ASSIGNED TASK: Extract, without alteration, each line from the start of the listing to the line bearing "dopant's or impurity's".

DATA:
◇ ◇ ◇ ◇

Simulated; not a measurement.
{"formula": "HfSiO4", "space_group": "I4_1/amd", "property": "a dopant's or impurity's charge states, levels and formation energy", "of": {"defect": "B on O's site"}, "series": ["Guests on O's site in HfSiO4 (I4_1/amd)", "B on O's site in different crystals"], "results": {"r²SCAN": {"method": {"name": "r²SCAN supercell at one k-point, searched from several starting structures in PBEsol, corrected for its size, and set against HSE06's band edges, with the energies of the states that are stable or nearly so from a larger supercell of 252 atoms", "program": "VASP 6.6.1 for the supercells and the alignment of the band edges, and our DFT code for the host's permittivities, gap in HSE06 and competing phases, with our own scripts for the search, the relaxations and the size correction", "known_error": "As it's run here, against 16 measured levels of s and p elements on a site (12 in Si or Ge), this method was 0.09 eV off on average, or 7% of the gap (34% at worst), where guessing mid-gap is 31% off. That passed our mark. It gave no value for 2 more. The tests of the method as it's run here weren't blind: the calculation, and our rules for which values count, were refined after results on those cases had been seen, though nothing was fitted to them. Formation energies were checked only for 8 interstitial 3d metals in Si, and were 0.43 eV (16%) from measured ones on average, and mostly too low.", "formation_energies": "They are VASP's, all lowered by 0.17 eV, which is our DFT code's difference from it on single points at a charge of +2, each with its own elements. That is because VASP's PAW files here are lighter. At a charge of −2 the shifted energy still lies about 0.15 eV below our DFT code's."}, "values": {"host_band_gap_in_HSE06_eV": 7.25, "stable_charges": [5, 3, 2, 1, 0, -1, -2, -3], "transition_levels": [{"charges": 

"Ge 6.281 4.450 43.244", "Si 3.934 1.103 45.199", "Si 10.221 5.549 45.199", "Si 6.313 7.775 45.215", "Si 9.456 3.330 45.215", "Ge 3.934 7.772 45.240", "Ge 7.077 3.327 45.240", "Si 6.281 1.086 45.216", "Si 3.138 5.531 45.215", "Si -0.008 0.010 47.188", "Si 6.279 4.455 47.188", "Si 7.047 6.672 47.166", "Si 0.760 2.227 47.166", "Si 7.076 0.025 47.165", "Si 3.932 4.470 47.165", "Ge 3.139 2.228 47.151", "Ge 9.426 6.673 47.151", "Si 3.932 7.773 49.100", "Si 7.076 3.328 49.100", "Si 6.279 7.753 49.114", "Si 9.423 3.308 49.114", "Si 6.313 1.108 49.114", "Si 3.170 5.553 49.114", "Ge 3.935 1.102 49.148", "Ge 10.222 5.549 49.149", "Si 3.134 2.234 51.095", "Si 9.420 6.680 51.095", "Si 7.074 6.695 51.063", "Si 0.788 2.250 51.063", "Si 7.045 0.005 51.064", "Si 3.902 4.451 51.064", "Ge -0.003 0.003 51.057", "Ge 6.283 4.449 51.057", "Si 3.921 1.121 53.023", "Si 10.208 5.566 53.023", "Si 6.323 7.781 53.014", "Si 9.467 3.336 53.014", "Ge 3.941 7.761 53.052", "Ge 7.085 3.316 53.051", "Si 6.271 1.078 53.013", "Si 3.128 5.523 53.013"], "doped": ["Si -0.012 0.025 0.696", "Si 6.274 4.470 0.696", "Si 7.084 6.680 0.667", "Si 0.798 2.235 0.667", "Si 7.064 -0.002 0.667", "Si 3.921 4.443 0.667", "Si 3.151 2.219 0.681", "Si 9.438 6.665 0.681", "Si 3.928 7.789 2.601", "Si 7.071 3.344 2.602", "Si 6.286 7.788 2.590", "Si 9.429 3.343 2.590", "Si 6.286 1.120 2.590", "Si 3.142 5.565 2.590", "Si 3.932 1.115 2.604", "Si 10.219 5.560 2.604", "Si 3.142 2.233 4.519", "Si 9.429 6.678 4.519", "Si 7.072 6.674 4.514", "Si 0.785 2.229 4.514", "Si 7.074 0.008 4.514", "Si 3.931 4.454 4.514", "Si 0.001 0.006 4.524", "Si 6.288 4.452 4.525", "Si 3.929 1.119 6.441", "Si 10.216 5.564 6.441", "Si 6.287 7.787 6.438", "Si 9.431 3.342 6.438", "Si 3.931 7.786 6.444", "Si 7.074 3.340 6.446", "Si 6.287 1.119 6.438", "Si 3.144 5.564 6.438", "Si 0.001 0.008 8.363", "Si 6.287 4.453 8.366", "Si 7.074 6.675 8.362", "Si 0.787 2.230 8.362", "Si 7.073 0.007 8.362", "Si 3.930 4.452 8.362", "Si 3.144 2.230 8.364", "Si 9.431 6.675 8.364", "Si 3.931 7.786 10.283", "Si 7.074 3.341 10.287", "Si 6.288 7.786 10.285", "Si 9.431 3.342 10.285", "Si 6.288 1.119 10.285", "Si 3.145 5.564 10.285", "Si 3.931 1.118 10.286", "Si 10.218 5.563 10.286", "Si 3.145 2.230 12.208", "Si 9.432 6.675 12.208", "Si 7.075 6.674 12.209", "Si 0.788 2.229 12.208", "Si 7.075 0.007 12.208", "Si 3.931 4.451 12.209", "Si 0.002 0.007 12.203", "Si 6.288 4.452 12.210", "Si 3.932 1.117 14.130", "Si 10.219 5.563 14.130", "Si 6.289 7.786 14.132", "Si 9.432 3.341 14.132", "Si 3.932 7.785 14.122", "Si 7.075 3.340 14.133", "Si 6.288 1.118 14.131", "Si 3.146 5.563 14.132", "Si 0.002 0.007 16.040", "Si 6.289 4.453 16.055", "Si 7.077 6.674 16.056", "Si 0.789 2.229 16.054", "Si 7.075 0.006 16.054", "Si 3.932 4.450 16.056", "Si 3.146 2.228 16.053", "Si 9.434 6.674 16.053", "Si 3.934 7.783 17.954", "Si 7.077 3.339 17.975", "Si 6.291 7.784 17.980", "Si 9.432 3.341 17.978", "Si 6.289 1.119 17.978", "Si 3.147 5.562 17.981", "Si 3.931 1.117 17.978", "Si 10.220 5.564 17.977", "Si 3.138 2.230 19.898", "Si 9.436 6.683 19.897", "Si 7.077 6.667 19.906", "Si 0.784 2.229 19.903", "Si 7.078 0.011 19.902", "Si 3.939 4.449 19.906", "Si 0.007 0.002 19.868", "Si 6.295 4.446 19.901", "Si 3.922 1.102 21.810", "Si 10.239 5.569 21.809", "Si 6.294 7.772 21.835", "Si 9.435 3.361 21.823", "Si 3.935 7.783 21.783", "Si 7.076 3.341 21.830", "Si 6.272 1.122 21.823", "Si 3.159 5.556 21.835", "Si -0.047 0.080 23.616", "Si 6.298 4.442 23.764", "Si 7.122 6.656 23.752", "Si 0.792 2.261 23.746", "Si 7.048 0.015 23.747", "Si 3.936 4.405 23.753", "Si 3.149 2.195 23.740", "Si 9.467 6.661 23.740", "Sn 3.950 7.763 25.674", "Si 7.092 3.319 25.676", "Si 6.480 7.782 25.707", "Si 9.431 3.329 25.706", "Si 6.302 1.117 25.705", "Si 3.088 5.385 25.708", "Si 3.961 1.139 25.691", "Si 10.192 5.543 25.691", "Si 3.159 2.180 27.659", "Si 9.476 6.648 27.659", "Si 7.136 6.691 27.673", "Si 0.806 2.294 27.675", "Si 7.008 0.013 27.675", "Si 3.899 4.402 27.674", "Ge -0.061 0.098 27.755", "Ge 6.281 4.465 27.610", "Si 3.928 1.092 29.600", "Si 10.245 5.559 29.600", "Si 6.324 7.766 29.614", "Si 9.465 3.355 29.622", "Ge 3.940 7.775 29.659", "Ge 7.080 3.335 29.610", "Si 6.266 1.094 29.622", "Si 3.154 5.526 29.613", "Si 0.003 0.007 31.605", "Si 6.292 4.448 31.575", "Si 7.051 6.667 31.565", "Si 0.757 2.231 31.566", "Si 7.085 0.038 31.565", "Si 3.947 4.473 31.564", "Ge 3.131 2.238 31.535", "Ge 9.430 6.691 31.536", "Si 3.940 7.774 33.510", "Si 7.083 3.329 33.491", "Si 6.287 7.757 33.512", "Si 9.428 3.314 33.514", "Si 6.316 1.113 33.514", "Si 3.174 5.555 33.511", "Ge 3.937 1.109 33.526", "Ge 10.226 5.555 33.526", "Si 3.142 2.233 35.477", "Si 9.430 6.680 35.477", "Si 7.083 6.699 35.460", "Si 0.795 2.254 35.462", "Si 7.050 0.008 35.462", "Si 3.906 4.452 35.460", "Ge -0.002 0.013 35.450", "Ge 6.284 4.459 35.436", "Si 3.938 1.107 37.389", "Si 10.225 5.553 37.389", "Si 6.316 7.780 37.409", "Si 9.459 3.336 37.409", "Ge 3.938 7.776 37.437", "Ge 7.081 3.332 37.428", "Si 6.284 1.091 37.409", "Si 3.141 5.536 37.409", "Si -0.003 0.013 39.382", "Si 6.283 4.458 39.376", "Si 7.050 6.677 39.357", "Si 0.762 2.232 39.358", "Si 7.080 0.031 39.358", "Si 3.937 4.475 39.357", "Ge 3.140 2.235 39.335", "Ge 9.427 6.681 39.335", "Si 3.937 7.776 41.290", "Si 7.080 3.331 41.286", "Si 6.284 7.759 41.305", "Si 9.427 3.314 41.306", "Si 6.314 1.113 41.306", "Si 3.171 5.558 41.305", "Ge 3.936 1.109 41.328", "Ge 10.223 5.555 41.328", "Si 3.139 2.237 43.275", "Si 9.426 6.682 43.275", "Si 7.079 6.699 43.254", "Si 0.792 2.254 43.254", "Si 7.048 0.010 43.254", "Si 3.905 4.455 43.254", "Ge -0.004 0.013 43.235", "Ge 6.283 4.459 43.233", "Si 3.936 1.110 45.186", "Si 10.222 5.555 45.186", "Si 6.314 7.782 45.201", "Si 9.457 3.337 45.201", "Ge 3.936 7.777 45.227", "Ge 7.079 3.332 45.225", "Si 6.282 1.092 45.201", "Si 3.139 5.537 45.201", "Si -0.006 0.016 47.172", "Si 6.281 4.461 47.171", "Si 7.048 6.678 47.149", "Si 0.761 2.233 47.149", "Si 7.078 0.032 47.149", "Si 3.934 4.477 47.149", "Ge 3.139 2.236 47.135", "Ge 9.426 6.681 47.135", "Si 3.934 7.780 49.082", "Si 7.077 3.335 49.082", "Si 6.280 7.760 49.095", "Si 9.423 3.314 49.095", "Si 6.314 1.116 49.095", "Si 3.171 5.561 49.095", "Ge 3.936 1.108 49.129", "Ge 10.223 5.554 49.129", "Si 3.136 2.241 51.073", "Si 9.422 6.686 51.073", "Si 7.077 6.701 51.042", "Si 0.791 2.256 51.042", "Si 7.046 0.012 51.042", "Si 3.903 4.457 51.042", "Ge -0.003 0.011 51.036", "Ge 6.284 4.456 51.036", "Si 3.923 1.127 53.000", "Si 10.210 5.573 53.000", "Si 6.324 7.788 52.989", "Si 9.468 3.343 52.989", "Ge 3.944 7.766 53.026", "Ge 7.087 3.321 53.026", "Si 6.273 1.084 52.989", "Si 3.129 5.529 52.989"]}, "run_times": ["r²SCAN relaxation in our DFT code, 17 runs (224 atoms): 134 to 341 s each on 16 vCPUs (AMD EPYC, Intel Xeon).", "search of the dopant's sites with the learned potential PET-MAD (224 atoms): 623 s on 16 vCPUs (AMD EPYC).", "r²SCAN single point in our DFT code, 29 runs (2 to 224 atoms): 4 to 411 s each on 16 vCPUs (AMD EPYC).", "HSE06 single point in our DFT code, 5 runs (224 atoms): 193 to 514 s each on 60 vCPUs (AMD EPYC, Intel Xeon).", "HSE06 single point in our DFT code, 5 runs (224 atoms): 105 to 130 s each on 32 vCPUs (AMD EPYC).", "r²SCAN relaxation in our DFT code, 4 runs (448 atoms): 118 to 360 s each on 32 vCPUs (AMD EPYC).", "r²SCAN single point in our DFT code, 4 runs (448 atoms): 191 to 306 s each on 32 vCPUs (AMD EPYC).", "r²SCAN band edges of a bulk crystal in our DFT code, 4 runs (2 to 8 atoms): 4 to 16 s each on 16 vCPUs (AMD EPYC).", "HSE06 band edges of a bulk crystal in our DFT code, 2 runs (2 to 8 atoms): 6 to 18 s each on 16 vCPUs (AMD EPYC)."]}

◇ ◇ ◇ ◇

TASK OUTPUT:
Simulated; not a measurement.
{"formula": "HfSiO4", "space_group": "I4_1/amd", "property": "a dopant's or impurity's charge states, levels and formation energy", "of": {"defect": "B on O's site"}, "series": ["Guests on O's site in HfSiO4 (I4_1/amd)", "B on O's site in different crystals"], "results": {"r²SCAN": {"method": {"name": "r²SCAN supercell at one k-point, searched from several starting structures in PBEsol, corrected for its size, and set against HSE06's band edges, with the energies of the states that are stable or nearly so from a larger supercell of 252 atoms", "program": "VASP 6.6.1 for the supercells and the alignment of the band edges, and our DFT code for the host's permittivities, gap in HSE06 and competing phases, with our own scripts for the search, the relaxations and the size correction", "known_error": "As it's run here, against 16 measured levels of s and p elements on a site (12 in Si or Ge), this method was 0.09 eV off on average, or 7% of the gap (34% at worst), where guessing mid-gap is 31% off. That passed our mark. It gave no value for 2 more. The tests of the method as it's run here weren't blind: the calculation, and our rules for which values count, were refined after results on those cases had been seen, though nothing was fitted to them. Formation energies were checked only for 8 interstitial 3d metals in Si, and were 0.43 eV (16%) from measured ones on average, and mostly too low.", "formation_energies": "They are VASP's, all lowered by 0.17 eV, which is our DFT code's difference from it on single points at a charge of +2, each with its own elements. That is because VASP's PAW files here are lighter. At a charge of −2 the shifted energy still lies about 0.15 eV below our DFT code's."}, "values": {"host_band_gap_in_HSE06_eV": 7.25, "stable_charges": [5, 3, 2, 1, 0, -1, -2, -3], "transition_levels": [{"charges": 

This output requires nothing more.